**What to produce**
From the data below, repeat exactly the lines from the line with "We ran MACE-MPA-0" to the line with "When orthorhombic ordered", both included.

**Material provided**

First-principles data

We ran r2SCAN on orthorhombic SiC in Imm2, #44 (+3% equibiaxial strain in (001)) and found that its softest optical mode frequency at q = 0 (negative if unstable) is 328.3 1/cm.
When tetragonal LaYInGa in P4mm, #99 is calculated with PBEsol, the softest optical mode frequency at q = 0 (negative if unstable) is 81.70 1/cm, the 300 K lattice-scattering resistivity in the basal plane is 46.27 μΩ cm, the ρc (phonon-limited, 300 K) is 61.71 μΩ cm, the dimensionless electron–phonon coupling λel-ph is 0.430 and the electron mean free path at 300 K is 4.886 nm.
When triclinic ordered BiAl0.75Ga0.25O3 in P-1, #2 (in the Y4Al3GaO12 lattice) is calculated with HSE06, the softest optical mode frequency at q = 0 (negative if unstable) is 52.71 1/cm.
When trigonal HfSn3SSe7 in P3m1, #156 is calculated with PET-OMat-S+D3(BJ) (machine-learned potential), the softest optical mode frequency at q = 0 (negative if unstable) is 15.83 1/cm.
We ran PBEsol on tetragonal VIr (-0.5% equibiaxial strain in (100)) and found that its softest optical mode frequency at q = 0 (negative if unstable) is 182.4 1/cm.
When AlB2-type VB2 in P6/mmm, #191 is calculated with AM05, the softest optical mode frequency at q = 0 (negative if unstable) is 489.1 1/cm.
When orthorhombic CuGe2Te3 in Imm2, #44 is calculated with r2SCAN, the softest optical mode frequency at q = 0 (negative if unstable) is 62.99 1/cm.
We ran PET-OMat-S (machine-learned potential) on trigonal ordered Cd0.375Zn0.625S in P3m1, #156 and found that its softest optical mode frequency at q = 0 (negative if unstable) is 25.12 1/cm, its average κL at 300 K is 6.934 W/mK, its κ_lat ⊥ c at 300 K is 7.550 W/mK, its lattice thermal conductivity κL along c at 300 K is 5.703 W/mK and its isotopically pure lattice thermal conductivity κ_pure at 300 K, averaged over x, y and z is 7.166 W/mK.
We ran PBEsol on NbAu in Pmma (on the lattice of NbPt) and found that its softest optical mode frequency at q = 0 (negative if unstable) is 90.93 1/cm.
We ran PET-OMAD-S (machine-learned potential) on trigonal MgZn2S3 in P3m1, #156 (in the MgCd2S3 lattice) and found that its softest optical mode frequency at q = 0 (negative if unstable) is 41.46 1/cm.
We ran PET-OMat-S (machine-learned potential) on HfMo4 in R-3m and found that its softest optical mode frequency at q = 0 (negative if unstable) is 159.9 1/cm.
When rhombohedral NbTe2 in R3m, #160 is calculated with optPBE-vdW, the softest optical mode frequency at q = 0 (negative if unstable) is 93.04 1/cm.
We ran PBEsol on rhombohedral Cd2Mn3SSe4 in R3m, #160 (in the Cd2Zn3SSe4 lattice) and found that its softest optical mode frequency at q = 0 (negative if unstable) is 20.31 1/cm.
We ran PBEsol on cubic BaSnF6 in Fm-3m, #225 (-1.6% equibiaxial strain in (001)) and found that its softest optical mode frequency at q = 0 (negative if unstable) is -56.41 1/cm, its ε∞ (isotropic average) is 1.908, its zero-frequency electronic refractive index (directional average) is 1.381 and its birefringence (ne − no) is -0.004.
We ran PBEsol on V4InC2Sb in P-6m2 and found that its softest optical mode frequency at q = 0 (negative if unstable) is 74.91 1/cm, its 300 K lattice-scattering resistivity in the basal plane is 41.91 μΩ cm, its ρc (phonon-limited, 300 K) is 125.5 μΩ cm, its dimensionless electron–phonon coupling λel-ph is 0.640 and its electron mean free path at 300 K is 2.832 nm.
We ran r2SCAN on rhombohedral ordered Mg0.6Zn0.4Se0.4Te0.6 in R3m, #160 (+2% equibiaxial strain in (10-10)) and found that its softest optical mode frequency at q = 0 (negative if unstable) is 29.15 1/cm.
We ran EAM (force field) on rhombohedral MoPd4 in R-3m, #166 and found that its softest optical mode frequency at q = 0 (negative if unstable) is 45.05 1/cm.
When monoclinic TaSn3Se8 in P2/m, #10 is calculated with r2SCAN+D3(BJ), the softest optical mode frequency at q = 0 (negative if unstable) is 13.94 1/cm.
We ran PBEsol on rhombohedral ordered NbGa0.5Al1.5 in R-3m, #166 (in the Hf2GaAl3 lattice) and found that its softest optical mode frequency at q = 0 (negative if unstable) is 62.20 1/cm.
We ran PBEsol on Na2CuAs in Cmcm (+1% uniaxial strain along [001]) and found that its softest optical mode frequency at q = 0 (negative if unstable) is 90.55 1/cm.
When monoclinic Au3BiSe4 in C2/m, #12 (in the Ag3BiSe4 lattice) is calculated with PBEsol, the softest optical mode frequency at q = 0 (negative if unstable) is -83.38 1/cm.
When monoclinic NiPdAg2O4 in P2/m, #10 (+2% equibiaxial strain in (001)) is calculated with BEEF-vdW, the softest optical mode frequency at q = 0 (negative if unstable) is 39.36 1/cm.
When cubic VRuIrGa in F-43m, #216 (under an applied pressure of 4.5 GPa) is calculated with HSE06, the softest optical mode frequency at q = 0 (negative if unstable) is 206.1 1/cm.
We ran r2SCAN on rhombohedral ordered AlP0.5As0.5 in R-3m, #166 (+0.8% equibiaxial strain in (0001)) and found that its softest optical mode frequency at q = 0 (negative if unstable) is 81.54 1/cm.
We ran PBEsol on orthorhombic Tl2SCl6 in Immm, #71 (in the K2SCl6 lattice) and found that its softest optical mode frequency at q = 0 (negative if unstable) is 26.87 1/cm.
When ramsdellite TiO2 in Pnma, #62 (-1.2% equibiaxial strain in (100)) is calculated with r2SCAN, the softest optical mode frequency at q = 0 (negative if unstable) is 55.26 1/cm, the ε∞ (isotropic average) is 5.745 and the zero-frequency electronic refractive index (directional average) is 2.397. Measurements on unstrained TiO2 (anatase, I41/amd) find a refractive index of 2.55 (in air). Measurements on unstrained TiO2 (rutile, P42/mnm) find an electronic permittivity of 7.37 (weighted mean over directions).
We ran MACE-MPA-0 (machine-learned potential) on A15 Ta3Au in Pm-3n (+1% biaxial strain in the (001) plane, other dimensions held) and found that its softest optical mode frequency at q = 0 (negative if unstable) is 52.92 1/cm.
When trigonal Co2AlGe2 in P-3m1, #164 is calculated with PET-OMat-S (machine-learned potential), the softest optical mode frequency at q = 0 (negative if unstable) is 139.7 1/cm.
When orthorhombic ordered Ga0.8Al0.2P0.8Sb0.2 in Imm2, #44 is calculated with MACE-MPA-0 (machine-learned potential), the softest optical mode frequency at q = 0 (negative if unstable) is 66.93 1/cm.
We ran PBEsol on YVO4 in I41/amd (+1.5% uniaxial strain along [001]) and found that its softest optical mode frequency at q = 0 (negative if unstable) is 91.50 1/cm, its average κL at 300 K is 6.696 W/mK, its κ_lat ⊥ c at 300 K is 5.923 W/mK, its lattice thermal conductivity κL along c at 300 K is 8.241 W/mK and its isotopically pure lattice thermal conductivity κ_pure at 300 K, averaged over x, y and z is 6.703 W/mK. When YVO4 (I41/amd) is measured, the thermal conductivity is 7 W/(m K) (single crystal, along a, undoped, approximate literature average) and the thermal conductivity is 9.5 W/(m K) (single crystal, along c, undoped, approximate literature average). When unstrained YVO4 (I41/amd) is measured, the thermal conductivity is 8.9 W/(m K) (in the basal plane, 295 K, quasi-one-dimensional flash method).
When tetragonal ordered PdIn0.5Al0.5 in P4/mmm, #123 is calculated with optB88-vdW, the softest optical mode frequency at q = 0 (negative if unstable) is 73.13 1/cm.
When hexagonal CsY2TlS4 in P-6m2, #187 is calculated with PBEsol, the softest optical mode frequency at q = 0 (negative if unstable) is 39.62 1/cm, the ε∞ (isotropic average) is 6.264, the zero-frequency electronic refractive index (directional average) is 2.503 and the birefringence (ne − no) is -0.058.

**Reply**
We ran MACE-MPA-0 (machine-learned potential) on A15 Ta3Au in Pm-3n (+1% biaxial strain in the (001) plane, other dimensions held) and found that its softest optical mode frequency at q = 0 (negative if unstable) is 52.92 1/cm.
When trigonal Co2AlGe2 in P-3m1, #164 is calculated with PET-OMat-S (machine-learned potential), the softest optical mode frequency at q = 0 (negative if unstable) is 139.7 1/cm.
When orthorhombic ordered Ga0.8Al0.2P0.8Sb0.2 in Imm2, #44 is calculated with MACE-MPA-0 (machine-learned potential), the softest optical mode frequency at q = 0 (negative if unstable) is 66.93 1/cm.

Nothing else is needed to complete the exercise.